In another of its memorably gory scenes, Glass removes the entrails from a newly dead horse so that he can crawl into the animal's carcass, using what's left of its warmth to preserve himself from the cold. His emergence from the animal after a blizzard stands as one of Glass' many symbolic rebirths.
Not only does Glass face natural obstacles; he also must deal with a human enemy. John Fitzgerald (Tom Hardy) believes in money and survival; he tries to convince his companion, Bridger (Will Poulter), that they should put the wounded Glass -- reunited with the other hunters after the bear attack -- out of his misery. So long as Glass remains alive, he only can slow the party down. They must drag him over rough terrain on a litter made of wood.
Speaking with a frontier accent that sounds like a cross between a garbage compactor and Tommy Lee Jones, Hardy again loses himself in a role, so much so that it may take you a while even to realize he's in the movie. Nothing about The Revenant dissuaded me from thinking of Hardy as one of the best screen actors working today.
Working from a screenplay by Mark L. Smith and Inarritu that's partly based on a novel by Michael Punke, The Revenant forces Glass into one life threatening situation after another, each presented in convincing enough fashion to make the movie a stomach-tightening ordeal.
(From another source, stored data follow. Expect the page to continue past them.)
Estimates, from a fitted model

# ML-estimated band-gap energy [eV]; ML-estimated volume per atom [Å³/atom]; ML-estimated Young's modulus [GPa]; ML-estimated rigidity modulus [gigapascals]; ML-estimated low-frequency dielectric constant
Na3FeB4O9 | 2.8, 11.13, 77, 30.5, 6.8
TlBrO3 | 4.2, 17.31, 34.6, 13.5, 16
HoIn3S6 (holmium indium sulfide) | 1.2, 22.0, 72, 28.3, 21
AgBiCl4 (silver bismuth chloride) | 3.0, 25.8, 22.8, 8.6, 20
Ag3Au3S8Tl4 | 1.2, 23.4, 30.5, 11.6, 19
cubic Ca0.97Co0.03S (calcium cobalt sulfide) (Fm-3m, no. 225) | 4.0, 22.9, 101, 42.1, 10
Na2Sn(TiSe2)2 | 0.8, 22.4, 63, 24.7, 20
Ca0.14Sn0.86S (calcium tin sulfide) | 1.2, 24.5, 51, 21.4, 43
cubic CrCu3Se4 (chromium copper selenide) (P-43m, no. 215) | 0.71, 21.4, 45.7, 18.4, 9
AlSb0.01As0.99 | 2.1, 22.8, 104, 42.5, 10
Rb7Sn6Br10Cl9 | 2.6, 34.7, 20.0, 7.8, 20
Sr4V2ZnO10 (strontium vanadium zinc oxide) | 3.2, 14.03, 113, 43.8, 13
Cs2OsAg2S4 (cesium osmium silver sulfide) | 1.5, 27.7, 25.1, 9.7, 8
Ba6Sc2Ga2GeSe14 | 1.9, 28.3, 55, 21.8, 14
Nb3Cl6.8F1.2 | 1.2, 21.5, 45.6, 17.8, 7.3
Ni3SnS5 (nickel tin sulfide) | 0.71, 16.67, 101, 38.8, 15
K8HfW6O24 (potassium hafnium tungsten oxide) | 4.2, 16.46, 54, 21.0, 12
Y2PbO4 (yttrium lead oxide) | 3.5, 15.45, 126, 48.7, 25
RbZn2BBr2S3 | 4.7, 27.4, 26.2, 10.1, 5.8
Mn0.42Zn0.58SnN2 (manganese zinc tin nitride) | 1.4, 12.60, 200, 79, 16
BaGe0.8Ti0.2O3 | 4.1, 15.98, 105, 40.2, 14
Cs4Ag3Bi9S17 | 1.0, 27.8, 44.8, 17.7, 53
V0.9In0.1Cl3 (vanadium indium chloride) | 2.0, 23.4, 25.4, 9.7, 5.1
B0.95C0.05N | 5.8, 8.55, 332, 141, 6.6
AsRhSe4 | 1.1, 22.2, 56, 22.5, 16
La2Ni2S2O3 | 1.2, 15.45, 124, 47.7, 23
Mg2AlAgTe4 (magnesium aluminum silver telluride) | 2.4, 31.1, 39.7, 14.6, 8
NbSeN | 1.0, 17.22, 127, 49.4, 24
Pr2Li2SnS6 (praseodymium lithium tin sulfide) | 2.2, 21.6, 68, 27.4, 18
Dy2Cu2TeP4Se12 | 1.6, 24.8, 39.0, 15.4, 12
B3Te10I3O13 | 2.6, 20.6, 41.6, 16.8, 11
Zn3PSe4I | 2.5, 25.7, 43.7, 16.9, 10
compound, functional, remark, result
"crystalline OsPbC2/a-HfO2 gate stack, with 4.5 O/nm² at the interface", ML-r2SCAN, a learned potential made the glass; this method failed a lab check, effective work function (EWF) 4.49 eV
GaAs/GaP on Ge(110), ML-HSE06 + SOC, this method failed a lab check, CBO (GaP relative to GaAs) 0.12 eV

ML-DFT-HSE06 gives tetragonal Si3Sn3Ir2S16 (P4/mmm) an estimated bandgap energy of 1.42 eV. ML-DFT-HSE06 gives monoclinic Au2SeO6 (P21/c) an estimated bandgap energy of 2.31 eV. ML-DFT-HSE06 predicts that monoclinic Sr6Sc2GeS (P21/c) has an estimated bandgap energy of 0.00 eV. ML-DFT-HSE06 predicts that VIn3P2O12 (P212121) has an estimated bandgap energy of 4.34 eV. ML-DFT-HSE06 gives Ti2I3Br3 (P-62m) an estimated bandgap energy of 2.14 eV. ML-DFT-HSE06 predicts that cubic Rb2AmSnO6 (Fm-3m) has an estimated bandgap energy of 1.96 eV. ML-DFT-HSE06 gives hexagonal Y4SeS3 (P63/mmc) an estimated bandgap energy of 0.00 eV. ML-DFT-HSE06 gives orthorhombic Zr34Mo2O37 (Amm2) an estimated bandgap energy of 0.00 eV. ML-DFT-HSE06 gives ZnN4H8Mg (P21) an estimated bandgap energy of 4.38 eV. ML-DFT-HSE06 gives orthorhombic GaAlSe3 (P222) an estimated bandgap energy of 2.58 eV. ML-DFT-HSE06 predicts that tetragonal BaCaSe2 (I41/amd) has an estimated bandgap energy of 2.87 eV. ML-DFT-HSE06 gives trigonal Ba3WO6 (P3) an estimated bandgap energy of 4.44 eV. ML-GW (G₀W₀@r2SCAN) gives AgMg2AlTe4 (I-42m) an estimated bandgap energy of 3.12 eV. ML-DD-r2SCANH with spin-orbit coupling gives trigonal ScAl2N3 (P-3m1) an estimated bandgap energy of 2.93 eV. ML-DFT-HSE06 gives monoclinic KGe2SbTe5 (Pm) an estimated bandgap energy of 0.70 eV. ML-DFT-HSE06 gives AgBe2BS4 (Pmn21) an estimated bandgap energy of 3.89 eV.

CrFe2NiP3O14 (R3) by ML-r2SCAN+U -> estimated bandgap 0.53 eV
amorphous Ge52Ga48 by an ML model of a learned potential -> mass density (ρ) 4.85 g cm⁻³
Sr3CaTeS9 (Pmn21)
functional: ML-HSE06
optical dielectric constant: 5.3

AgInSiSe4 (I-4)
functional: ML-HSE06
optical dielectric constant: 6.4

Ba2BC3O5N3 (R3)
functional: ML-HSE06
optical dielectric constant: 3.0

Na26W7O34 (P2)
functional: ML-r²SCAN
high-frequency dielectric constant ε_∞ (r2SCAN): 3.0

Approximate values from a learned model for real and hypothetical materials.

RbSeON4H (P-1) was studied in ML-r²SCAN, where its static dielectric constant ε0 equals 5.11.
LiBaAlO3 (P-1, #2) was studied in ML-r²SCAN, where its static dielectric constant ε0 equals 11.9.
Mg2Zr3O8 (P31c, #159) was studied in ML-r2SCANh, where its static dielectric constant ε0 equals 17.0.
Within ML-r²SCAN, LiZnAlP2 (I-4, #82) is found to have a static dielectric constant ε0 of 12.2.
Ca23ZrW7PoO48 (P-1, #2) was studied in ML-r2SCAN, with HSE06's ε∞, where its static dielectric constant ε0 equals 29.0.
Within ML-r2SCAN and r2SCAN+rVV10, Sr5CaTe6 (C2/m) is found to have a static dielectric constant ε0 of 10.5.
Within ML-r2SCAN+U and HSE06, Ca2BiWO6 (C2/m, #12) is found to have a static dielectric constant ε0 of 43.9.
Within ML-r2SCAN and r2SCAN+rVV10, NaGaI4 (P2_12_12_1, #19) is found to have a static dielectric constant ε0 of 6.6.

# ML estimates (not simulated directly)

* PtNiP (P2/m): ML-r²SCAN product of resistivity and electron mean free path along the least favourable axis 17.4 ×10⁻¹⁶ Ω m²
* Nb2ScC2 (C2/c): ML-r²SCAN product of resistivity and electron mean free path along the least favourable axis 27.5 ×10⁻¹⁶ Ω m²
Learned estimates of DFT results (not simulated directly).

Within ML-r2SCAN+rVV10, Fm-3m Xe(111) on R-3 Zn2SiO4(21-31) (remark: this method failed a lab check) is found to have a work of separation per unit area of 0.21 J m⁻².
Within ML-r2SCAN+rVV10 with HSE06 band edges, CuPd(110) on CaCO3(10−14) (calcite structure) is found to have an n-type barrier height of 4.00 eV.
Within ML-r2SCAN, orthorhombic Ca$_3$Zn$_4$ [Immm, No. 71] is found to have a shear elastic modulus of 15.8 GPa.
Within ML-r2SCAN, monoclinic Sr$_2$(O$_2$)F$_2$ [C2/m, No. 12] is found to have a static dielectric constant of 7.4.
Within ML-r2SCAN+rVV10, the AuAgCl$_4$ homobilayer (remark: this method failed a lab check) is found to have a separation energy per unit area of 0.233 J m⁻².
Within ML-r2SCAN+rVV10 with HSE06 band edges, the Ru(10-10)/single-layer PdSe$_2$ contact (remark: this method failed a lab check) is found to have an n-type barrier height of 1.16 eV.
Within ML-DD-RSH-CAM, H in an interstitial position (H$_{\mathrm{i}}$) in trigonal CaSb$_2$O$_6$ [P-31m, No. 162] (remark: further charges may be stable) is found to have a (0/-) charge transition level above the VBM of 6.39 eV.
HfNF [P21/c] was studied in ML-r2SCAN, where its m$_h$* equals 1.01 m_e.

ML-r2SCAN+U predicts that neutral V_O in Ce3O4Br (space group Cmcm) (O-rich) has a ΔEf of 6.46 eV.
ML-DFT-r2SCAN gives neutral V_O in Ge2(CO2)O2 (space group Aea2) (O-rich) a ΔEf of 3.66 eV.
ML-DFT-r2SCAN predicts that neutral V_S in HgGa4As4S (space group R3m) (S-rich) has a ΔEf of 1.75 eV.
ML-DFT-r2SCAN predicts that a neutral Mn vacancy in Mn2B (space group P-1) (Mn-rich) has a ΔEf of 2.02 eV.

Estimates, from a fitted model

Columns: ML-estimated bandgap [electron-volts]; ML-estimated melting temperature T_m [K]; ML-estimated modulus of rigidity [gigapascals]; ML-estimated highest phonon frequency [cm-1]
Ho2SnPbS6 = 1.41 1400 30 344
O9PbSi3Sr2 = 4.58 1600 45 1060
RbMn2N3O7 = 2.85 740 16 1327
SrAg1.9K0.1GeSe4 = 1.44 1100 15 279
tetragonal Cu2AlBS3.8Se0.2 (I-4, #82) = 3.46 1400 47 637
Te0.99Se0.01 = 0.35 700 16 149
V1.16Ag2P2.84O11 = 1.98 980 28 1265
In0.6Ga0.4P = 1.84 1300 40 364
Sm4SeO8 = 4.11 2000 52 728
AgAlSnTe4 = 0.95 960 16 297
TbMo2RhO8 = 1.58 1600 45 865
Be0.94Mg0.06H2Se2 = 3.75 660 10 2544
PrSO3 = 5.13 1500 42 931
CuAlS1.05Se0.95 = 3.04 1400 32 430
Cs4Cu0.92Mn0.08Sb2Br12 = 1.25 770 6.9 219
Ba2Mg0.99Ni0.01B2O6 = 6.06 1500 34 1228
compound; space group; functional; remark; estimated band gap [eV]
trigonal Tb₄MgAlZn₃Rh₄; P3̄m1, No. 164; ML-r²SCAN; 4f levels left out; 0.00
Hf2Rh3In; P213; ML-r²SCAN; -; 0.00
monoclinic K₂SnSiS₄; P2₁/c, No. 14; ML-r²SCAN+rVV10; -; 2.74
triclinic ZrC₂N₄; P1, No. 1; ML-r²SCAN; -; 2.13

compound & symmetry & system & method & work function Φ [eV] \\
\hline
In4TeSe(1 0 -1) & P2_1/m & - & ML-DFT (r2SCAN) & 3.99 \\
Mn5KGe3(1 1 1) & P4/mmm & - & ML-DFT (r2SCAN) & 3.55 \\
BaAu2Al2 & P21/m & (11-1) surface & ML-r2SCAN+rVV10 & 3.29 \\
VMg3 & I4/mmm & (100) surface & ML-DFT (r2SCAN) & 3.64 \\
Cu3Ca2Si5(1 1 2) & P-4m2 & - & ML-DFT (r2SCAN) & 4.01 \\
Sn3WZr4(3 1 1) & Fmm2 & - & ML-DFT (r2SCAN) & 3.97 \\
Zn6Rh2Mg(1 0 -1) & C2/m & - & ML-DFT (r2SCAN) & 4.15 \\
Cu2Mn(2 2 1) & Cmme & - & ML-DFT (r2SCAN) & 4.53 \\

Late-picture attempts to add an ethical dimension to the movie's revenge plot (I haven't talked about it much to avoid spoilers) aren't especially convincing, and at two and a half hours, Glass probably faces one challenge too many.
But The Revenant provides Inarritu with an opportunity to present a view of the frontier as a place of nearly unrelieved brutality and looming death, all augmented by Lubezki's brilliant cinematography.
If Inarritu was trying to give his movie mythic status, I don't believe he succeeds. In some ways, The Revenant is a glorified action movie, its scenery coated with ice and snow and brimming with forest mystery. But there's no denying that The Revenant feels as if it's taking place in a frozen expanse where both Glass and an audience are effectively put through a merciless wringer.
Lament it if you will, but that's part of what we've come to regard as entertainment.